Discrete Bayesian Networks

Network initialization

If all the variables in dataset are discrete, DiscreteBN is recommended to use. To initialize a DiscreteBN object, you can use the following code:

import bamt.networks as networks

bn = networks.DiscreteBN()

Data Preprocessing

If the dataset contains float values (e.g. 1.0, 2.0 etc), they should be converted to integers or discretized before using DiscreteBN. Before applying any structure or parametric learning, the data should be preprocessed as follows:

import bamt.Preprocessor as pp
import pandas as pd
from sklearn import preprocessing

data = pd.read_csv('data.csv')

encoder = preprocessing.LabelEncoder()
discretizer = preprocessing.KBinsDiscretizer(n_bins=5, encode='ordinal', strategy='quantile')

p = pp.Preprocessor([('encoder', encoder), ('discretizer', discretizer)])
discretized_data, est = p.apply(data)

info = p.info

Structure Learning

For structure learning of discrete BNs, bn.add_nodes() and bn.add_edges() methods should be used.

from pgmpy.estimators import K2

bn.add_nodes(info) # add nodes from info obtained from preprocessing

bn.get_info() # to make sure that the network recognizes the variables as discrete

params = {
            # Defines initial nodes of the network, list of node names
           'init_nodes':[...]
            # Defines initial edges of the network, list of tuples (node1, node2)
           'init_edges':[...]
            # Strictly set edges where algoritm must learn, list of tuples (node1, node2)
           'white_list':[...]
           # blacklist edges, list of tuples (node1, node2)
           'bl_add':[...]
            # Allow algorithm to remove edges defined by user, bool
           'remove_init_edges':True
          }

# Structure learning using K2Score and parameters defined above
bn.add_edges(discretized_data, scoring_function=('K2', K2), params=params)

bn.plot('foo.html') # Plot the network, save it to foo.html, NOT rendered in notebook

Parametric Learning

For parametric learning of discrete BNs, bn.fit_parameters() method is used.

bn.fit_parameters(data)

bn.get_info() # get information table about the network

▶ [TASK BRIEF]:
According to the page on discrete Bayesian networks, which method is used for parametric learning of discrete BNs?

▶ [INPUT DATA]:

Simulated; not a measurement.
{"formula": "Sn2SiSe4", "space_group": "P2_1/c", "property": "relaxed structure and formation energy", "method": {"name": "r²SCAN+rVV10", "program": "dft"}, "notes": ["A learned potential took the relaxation's first steps, and DFT finished it. No distortion of lower symmetry was looked for, except any that an order of spins or orbitals brings, so the crystal may be unstable against one.", "The values with spin–orbit coupling rest on a further run, with no atom moved. All the others leave it out.", "The hull is built from a list of measured and predicted phases of these elements, in the same method. Most of those were relaxed by a learned potential and then loosely by DFT, which in a few left the potential's cell as it was.", "A label such as Sn1 counts that element's sites, in the structure's order.", "The formation energy is relative to grey Sn, diamond Si and trigonal Se.", "Our list of phases has no other structure of this formula, so none was compared.", "The gap in r²SCAN+rVV10 is typically 20 to 30% too narrow, by our tests."], "structure": {"cell": {"a": 8.641, "b": 7.199, "c": 13.402, "beta": 108.8}, "sites": [["Sn", "4e", 0.0608, 0.1316, 0.3652], ["Sn", "4e", 0.4446, 0.6411, 0.1268], ["Si", "4e", 0.2946, 0.7466, 0.85], ["Se", "4e", 0.1369, 0.7221, 0.9581], ["Se", "4e", 0.2241, -0.0068, 0.2339], ["Se", "4e", 0.2408, 0.4844, 0.2572], ["Se", "4e", 0.4332, 0.2282, 0.5573]], "relaxed_in": "r²SCAN+rVV10", "before_relaxation": {"source": "a guess, made by putting other elements into another crystal's structure, and relaxing or resizing it with learned potentials", "space_group": "P2_1/c", "cell": {"a": 8.599, "b": 7.506, "c": 13.807, "beta": 108.46}, "sites": [["Sn", "4e", 0.0583, 0.1352, 0.3645], ["Sn", "4e", 0.4411, 0.6424, 0.1211], ["Si", "4e", 0.2917, 0.7282, 0.8464], ["Se", "4e", 0.1323, 0.7047, 0.9515], ["Se", "4e", 0.2217, 0.0047, 0.2364], ["Se", "4e", 0.2446, 0.5099, 0.2591], ["Se", "4e", 0.4353, 0.2103, 0.5628]]}}, "values": {"formation_energy_eV_per_atom": -0.486, "energy_above_hull_meV_per_atom": 4, "cohesive_energy_eV_per_atom": 3.71, "band_gap_eV": 1.49, "gap_is_direct": false, "least_direct_gap_eV": 1.54, "density_g_per_cm3": 4.89, "volume_Å3_per_atom": 28.19, "magnetic_order": "none", "formation_energy_with_spin_orbit_eV_per_atom": -0.478, "band_gap_with_spin_orbit_eV": 1.46, "least_direct_gap_with_spin_orbit_eV": 1.51, "dimensions_of_bonding": 3, "is_polar": false, "nearest_neighbours_Å": {"Si–Se": 2.27, "Sn–Se": 2.77}, "neighbours": {"Sn1": "7 Se (3 at 2.77 to 2.82 and 4 at 3.40 to 3.53 Å) and 1 Si at 3.43 Å", "Sn2": "5 Se at 2.81 to 3.07 Å [2 more Se at 3.63 to 3.73 Å]", "Si": "4 Se (2 at 2.27, 1 at 2.28 and 1 at 2.29 Å) [SiSe₄ tetrahedron]", "Se1 and Se4": "1 Si at 2.28 to 2.29 Å and 3 Sn (2 at 2.81 to 3.05 and 1 at 3.40 to 3.48 Å)", "Se2 and Se3": "1 Si at 2.27 Å and 2 Sn at 2.77 to 3.07 Å"}, "lowest_mixture_of_other_formulas": [{"formula": "SnSe", "space_group": "Pnma", "share_of_atoms": 0.571, "formation_energy_eV_per_atom": -0.478, "structure_is_from": "the Materials Project"}, {"formula": "SiSe2", "space_group": "P2_1/c", "share_of_atoms": 0.429, "formation_energy_eV_per_atom": -0.504, "structure_is_by_analogy": true}], "energy_above_that_mixture_meV_per_atom": 4}, "notes_on_the_results": {"notes": ["Through its 7 Se, Sn1 shares edges with 6 Sn and 2 Si, and corners with 2 Sn and 3 Si. Through its 5 Se, Sn2 shares edges with 4 Sn and 2 Si, and corners with 2 Sn (Sn–Se–Sn 152 to 155°) and 1 Si. Through its 4 Se, Si shares edges with 4 Sn, and corners with 4 Sn.", "The SiSe₂ in the mixture lies 15 meV per atom below a measured form, which is in space group Ibam (COD 2107125).", "No moments survive from a start with parallel spins.", "The band gap is indirect, from Γ to a point near k = (0.25, 0, −0.44). At their nearest, the two edges' k-points lie 0.24 Å⁻¹ apart. The least direct gap lies at Γ. Here k is in the reciprocal axes of the conventional cell."], "on_the_method": {"known_error": "On compounds with a large volume per atom in our tests, it missed measured formation enthalpies by 0.06 eV per atom and volumes by 1.7% on average. Its competing phases and elements may have used any of our builds. Put on one zero, their energies agreed within 0.13 meV per atom in nine of ten, but about one magnetic run in fifty ended in another state."}}, "run_times": {"relaxation_and_ground_state": ["The learned potential PET-MAD, first guess at the structure, which DFT may not use (28 atoms): 19 s on 4 vCPUs (AMD EPYC).", "r²SCAN+rVV10 single point (28 atoms, 12 k-points, spin-polarised): 15 s on 16 vCPUs (AMD EPYC).", "r²SCAN+rVV10 single point (28 atoms, 12 k-points): 19 s on 4 vCPUs (AMD EPYC).", "r²SCAN+rVV10 relaxation, 2 runs (28 atoms): 21 s (48 k-points, 2 steps) and 30 s (12 k-points, 10 steps) on 16 vCPUs (AMD EPYC).", "r²SCAN+rVV10 single point with band energies, 2 runs (28 atoms, 12 k-points): 22 s (bands at 31 k-points) and 32 s (bands at 60 k-points) on 16 vCPUs (AMD EPYC).", "r²SCAN+rVV10+SOC single point with band energies (28 atoms, 12 k-points, bands at 12 k-points): 41 s on 16 vCPUs (AMD EPYC).", "Together these used 45 vCPU-minutes."]}}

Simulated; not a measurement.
{"formula": "KF·2H2O", "space_group": "Pmc2_1", "property": "point defect", "of": {"defect": "N on O's site", "site": ["O", "2b", 0.5, 0.2068, 0.6048]}, "method": {"name": "r²SCAN+rVV10 supercell at one k-point, searched from several starting structures in PBEsol, corrected for its size, and set against HSE06's band edges", "program": "VASP 6.6.1, with our DFT code for the band edges and the permittivity, and pydefect 0.10.1 for the correction", "known_error": "Twenty-four acceptors' levels were 0.26 eV from measured ones on average, and mostly too deep; formation energies were 0.5 eV off for Schottky and Frenkel pairs, nearly all in halides, and a like calculation of neutral oxygen vacancies was 0.8 eV off."}, "notes": ["Charges from +3 to −1 were calculated, in a supercell of 64 atoms whose images lie 9.6 Å apart. There, at one mean-value k-point, away from Γ, VASP relaxed 17 defect structures with PBEsol, and then, with r²SCAN+rVV10, the best at each charge that the defect held. A relaxation stops, often at its first step in the second functional, once it is predicted to gain under 4 meV more in the first or 8 meV in the second, and that gain is counted. One that runs out of steps may have up to 50 meV left. The size correction (after Kumagai and Oba) uses a static permittivity of 3.7 to 4.6 by axis. Of two sites it is on the one that is lowest at a charge of −1, by 0.08 eV in PBEsol. Its other charges were started only there, and on another site its levels may differ.", "Only the nearest neighbours are listed, so longer bonds may be left out.", "The remaining notes are on the crystal's structure and ground state.", "The gap in r²SCAN+rVV10 is typically 20 to 30% too narrow, by our tests."], "caution": "Some of these results are doubtful; see the notes after them.", "structure": {"cell": {"a": 4.054, "b": 5.099, "c": 8.654}, "sites": [["K", "2a", 0, 0.1093, 0], ["O", "2a", 0, 0.3009, 0.2903], ["O", "2b", 0.5, 0.2068, 0.6048], ["H", "2b", 0.5, 0.2739, 0.7106], ["H", "2b", 0.5, 0.3621, 0.5386], ["H", "4c", 0.1906, 0.4054, 0.3228], ["F", "2b", 0.5, 0.4028, 0.893]], "relaxed_in": "r²SCAN+rVV10", "starting_structure": "a calculated one from the Materials Project"}, "values": {"stable_charges": null, "transition_levels": null, "formation_energy_with_fermi_level_at_valence_band_top_eV": null, "formation_energy_with_fermi_level_in_mid_gap_eV": null}, "ground_state": {"method": "r²SCAN+rVV10", "program": "our DFT code", "energy_above_hull_meV_per_atom": 0, "magnetic_order": "none"}, "notes_on_the_results": {"notes": ["The band edges are HSE06's, by our DFT code, 7.3 eV apart. Aligned by the mean electrostatic potential, HSE06's valence-band top lies 0.94 eV below r²SCAN+rVV10's, and its conduction-band bottom 0.50 eV above r²SCAN+rVV10's, whose gap is 5.83 eV with the supercell's settings. Unless it is said below, a deep level stays put while those edges move, so its depth changes by that edge's shift.", "The defect's levels aren't settled, since at a charge of +3 the whole cell rearranged. Started from the same rearrangement, the perfect supercell gains nothing that matters in PBEsol, so the rearrangement is the defect's own, and reaches too far for this cell.", "The study goes on without counting those runs of the defect, so none of the numbers below is settled. That leaves no calculated state at a charge of +3, though one there may be stable. It may lie far lower, so any formation energy below may be far too high, and any charge beyond those that were calculated is a guess. As the Fermi level rises through the gap, the defect's charge goes from +1 to 0, then −1. (+1/0) lies 1.77 eV above the valence-band top and 5.50 eV below the conduction-band bottom. (0/−1) lies 4.91 eV above the valence-band top and 2.36 eV below the conduction-band bottom. A missing state could only deepen the acceptor level.", "At a charge of −1, it has 2 H at 1.02 Å, where O had 2 H at 0.98 Å, and lies 0.3 Å off the site. At a charge of 0, with one unpaired electron and 93% of the atoms' spin on one N, it has 2 H at 1.03 Å, where O had 2 H at 0.98 Å. At a charge of +1, it has 2 H at 1.04 Å, where O had 2 H at 0.98 Å, and lies 0.4 Å off the site, and one H atom has moved 1.5 Å off its site.", "Formation energy, not settled: 3.46 eV with the Fermi level in mid-gap (1.69 eV at the valence-band top and 1.09 eV at the conduction-band bottom), under the conditions of growth that favour the defect most, with chemical potentials, counted from the elements at 0 K, of −1.03 eV for N and −1.82 eV for O, in equilibrium with H₂ gas at 1000 K and 1 bar, N₂ gas at 1000 K and 1 bar and solid KF from the Materials Project.", "At a charge of −1 the defect can capture a hole from the valence-band top, which frees 4.91 eV. Its luminescence isn't settled, since its levels aren't, so these numbers are only for information. The atoms then move, by 3.7 amu^½ Å in mass-weighted distance, and give 1.17 eV to phonons, so the emission peaks at 3.74 eV. Of that relaxation, 0.63 eV is the correction for the cell's size, mostly for the ions' polarisation beyond it. The motion and its forces are only those within the cell. By the forces that set off that motion, the phonons' mean energy is 81 meV, and so the Huang–Rhys factor is 14. That makes the band 0.73 eV wide at half its height in the cold, and 0.76 eV at 300 K. The two states' parabolas cross 3.0 eV up, which is the classical barrier to capture without light. Any error in HSE06's gap passes into these energies.", "At a charge of +3 at least one starting structure didn't settle, or rearranged the whole cell, and is left out.", "These further numbers aren't settled. A state at a charge of +3 isn't counted, since the whole cell rearranged. If it is counted, then by r²SCAN+rVV10's own states, at +3, +1, 0 and −1, (+3/+1) lies 1.20 eV above the valence-band top."]}, "run_times": {"this_property": ["Our DFT code, r²SCAN single point, 2 runs (16 atoms): 8 s (48 k-points) and 15 s (210 k-points) on 4 vCPUs (AMD EPYC).", "Our DFT code, r²SCAN single point with band energies (16 atoms, 48 k-points, bands at 85 k-points): 7 s on 16 vCPUs (AMD EPYC).", "Our DFT code, r²SCAN single point with band energies, 2 runs (16 atoms, 48 k-points): 8 s (bands at 8 k-points) and 10 s (bands at 16 k-points) on 4 vCPUs (AMD EPYC).", "Our DFT code, HSE06 single point (16 atoms, 32 k-points): 20 s on 16 vCPUs (Intel Xeon).", "Our DFT code, r²SCAN single point with band energies (16 atoms, 108 k-points, bands at 4 k-points): 14 s on 4 vCPUs (Intel Xeon).", "Our DFT code, r²SCAN DFPT Γ-point phonons, permittivity and Born charges with their ground state (16 atoms, 48 k-points, further k-points of its own for the field's response): 39 s on 4 vCPUs (AMD EPYC 9R45).", "pydefect, finite-size charge corrections, 19 runs: 2 to 6 s each on 4 vCPUs, summing to 47 s.", "Its runs, timed or not, include those on the perfect crystal, and any on an element, but not those behind its hull of competing phases."]}}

▶ [RESPONSE AREA]:
The bn.fit_parameters() method is used.